By: Mary-Ellen Davis, Staff Writer and Bailey Hendricks, Staff Writer
The Towson University chapter of the National Association for the Advancement of Colored People encouraged spectators at Towson’s Oct. 8 home game against Stony Brook University to remain seated for the national anthem “as a symbol for peaceful protest to recent injustices,” according to a flyer that circulated online.
“The experiences of ethnic minorities, particularly African-Americans and Hispanic-Americans, is not reflected in the phrase, ‘the land of the free,’” Towson NAACP president Destini Collins said. “Today, that lack of inclusion is still relevant. We hope that students will reflect on the national anthem, a moment of patriotism, with a different perspective.”
This sit-in was a response to recent backlash against San Francisco 49ers quarterback Colin Kaepernick for his refusal to stand during the National Anthem before football games to protest racial oppression and inequality in the United States..
“I think it’s become so blatantly obvious that athletes and people in general have to react,” Kaepernick said, according to ESPN. “It’s not something that, with social media, there’s so many instances where it’s instantly to and you see these things every day, day after day and that’s hard.”

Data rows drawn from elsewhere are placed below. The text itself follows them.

First-principles data

We ran optB86b-vdW on SiTe (R-3m) and found that its volumetric mass density is 5.03 g/cm^3, its ΔE vs. competing phases is 60 meV atom⁻¹ and its Fermi-level density of states is 0.08 per eV per atom.

We ran HSE on Ag2ZnSnS4 (I-42m) and found that its theoretical Eg is 1.3 eV.

When the (201) surface of Zn2Sn2As3P (C2) is calculated with r2SCAN+rVV10, the surface formation energy is 0.9 J m⁻².

When the (1 -1 0) facet of Ca2Al3O6F (P-1) is calculated with r2SCAN+rVV10, the ionization potential (IP) is 6.1 eV.

When NiPdGe (P4/nmm) (pair: Ni Pd) is calculated with PET-OMATPES, in a cluster expansion on structures that the potential relaxed and DFT didn't, the order–disorder transition temperature from an MLIP-based cluster expansion is 3320 K, the fraction of antisite defects at 1000 K (ML potential cluster expansion) is 0.8 % and the energy of ordering from the cluster expansion of a machine-learned force field is 131 meV atom⁻¹.

When the (112) surface of Tl2SeBr4Cl2 (I4/mmm) is calculated with r²SCAN, the surface formation energy is 0.1 J m⁻².

When Cu2MgO4 (I4_1/amd) (nonmagnetic calculation) is calculated with r2SCAN+U, the volumetric mass density is 4.57 g/cm^3.

When NaZn4Sb3 (P63/mmc) is calculated with GGA-PBEsol, the formation energy per atom is -0.1 eV/atom.

When the (1 0 1) facet of Sc4SeS4 (C2/m) is calculated with r²SCAN, the surface formation energy is 0.6 J m⁻².

We ran GGA-PBEsol on ScHf2Sb (P4_2/mmc) and found that its volumetric mass density is 10.33 g/cm^3, its ΔE vs. competing phases is 208 meV atom⁻¹ and its Fermi-level density of states is 0.96 per eV per atom.

When the (2-1-16) surface of Ca2InTaO6 (R3) is calculated with r²SCAN, the surface formation energy is 1.4 J m⁻².

We ran HSE06, on the structure from r2SCAN0, of the electrons alone, at long wavelengths on trirutile-type Li2TiF6 and found that its n_HSE06 is 1.509 and its Δn (HSE06) is 0.020.

When the (2 0 -1) facet of Sc2Rh3Ge5 (C2/c) is calculated with GGA-PBEsol, the surface formation energy is 1.1 J m⁻².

For a number of people, this brings them not only hope, but a sense that their concerns are being heard – for them, Kaepernick is their voice.

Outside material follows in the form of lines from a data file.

{"compound": "In2NP", "space_group": "R3m", "method": "GGA-PBE", "crystal density [g/cm^3]": 5.428, "mean NN distance [Å]": 2.296, "a-axis length [Å]": 3.878, "c-axis lattice parameter [Å]": 19.36, "mean distance between the phosphorus site and the 4 closest atoms [Å]": 2.508}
MoAlGe (#107); MS-B86bl; ΔHf -0.24 eV atom⁻¹
VPtGe (#11); DFT-PBEsol; lowest Γ-point phonon frequency excluding acoustic modes (imaginary reported as negative) 99.61 cm^-1
LuBiAl₂O₆ (#123); DFT-HSE06; volume 10.1 A^3/atom
Hf₃Pd₂Al₃ (#189), -1% uniaxial deformation along [1-100]; HSE12s; density of states within about 0.2 eV of the Fermi energy 0.459 states/eV per atom; strain energy 0.658 meV per atom; σ (uniaxial, tension positive) -1.100 GPa
MgCoAl₄O₈ (#216); DFT-HSE06; calculated electronic band gap 5.11 eV
TiNiCu₄Al₂ (#47), (010) biaxial strain, ε = +1%; DFT-r2SCAN; longest Cu–neighbour distance in the first coordination sphere 2.802 angstrom
Gd₃Si₂ (#127); PET-OMat-S (machine-learned potential) (remark: without LO-TO splitting); highest Γ-point phonon frequency 327 cm^-1
KCuPS₄ (#82); DFT-PBEsol; ρ_calc 2.526 g/cm^3; mean nearest-neighbour (NN) spacing 2.234 angstrom; unit-cell edge length a 6.798 angstrom; c-axis lattice parameter 7.450 angstrom; average distance from the K site to its 4 nearest neighbors 3.033 angstrom
TiGeO₄ (#65); DFT-r2SCAN; ΔHf -2.55 eV atom⁻¹
C₁₀H₁₀Cl₄N₂Pt (#12); r2SCAN+D3(BJ) (remark: doubtful); directional harmonic mean hole mass ⟨1/mh*⟩⁻¹ 5.084 m0
Zr₄N₄AtI₃ (#2); rev-vdW-DF2; volume 24.6 A^3/atom
SnMgSSe, isolated sheet; vdW-DF-cx (remark: doubtful); E_vac − E_CBM 4.29 eV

“As members of a community, we each have an individual responsibility to protect the rights and liberties of one another,” Collins said. “As an organization, our purpose is to educate, empower and engage our campus about issues concerning social justice and cultural competency.”
A group of faculty and students discussed the Kaepernick controversy during a New York Times Talk Oct. 7, hosted by the Office of Civic Engagement and Leadership.
Sports Management associate professor Ryan King-White explained that singing the national anthem during sporting events gained momentum around the time of the 1936 Berlin Olympic Games, when Adolf Hitler made a deal with the International Olympic Committee to play countries’ national anthems when they won a gold medal.
The conversation progressed into a discussion of what our national anthem means.
“We feel like that is part of our community that we all wanted to embrace being American after 9/11,” Faculty Professional Development Manager Wendy Gibson said.
One student posed the thought that, because of the immediacy of reporting, people are more quick to judge. Much of the group agreed, with students and faculty saying that the media can play a detrimental effect if people only read one source.
The discussion also covered how Kaepernick’s actions are affecting and influencing the actions of others, especially adolescents, as many students have begun to take a knee during their own sporting events.
Coordinator of Civic Engagement Kevin Albano posed the question of whether it is okay to use kneeling during the anthem as a form of protest.
“Something that sort of dismayed me a little bit about it, but didn’t necessarily surprise me about it at all, was that most of the talk surrounding it became about whether or not what he was doing was okay, until more people started doing it,” Albano said.
The next New York Times Talk will take place Nov. 2 in the University Union, Room 314.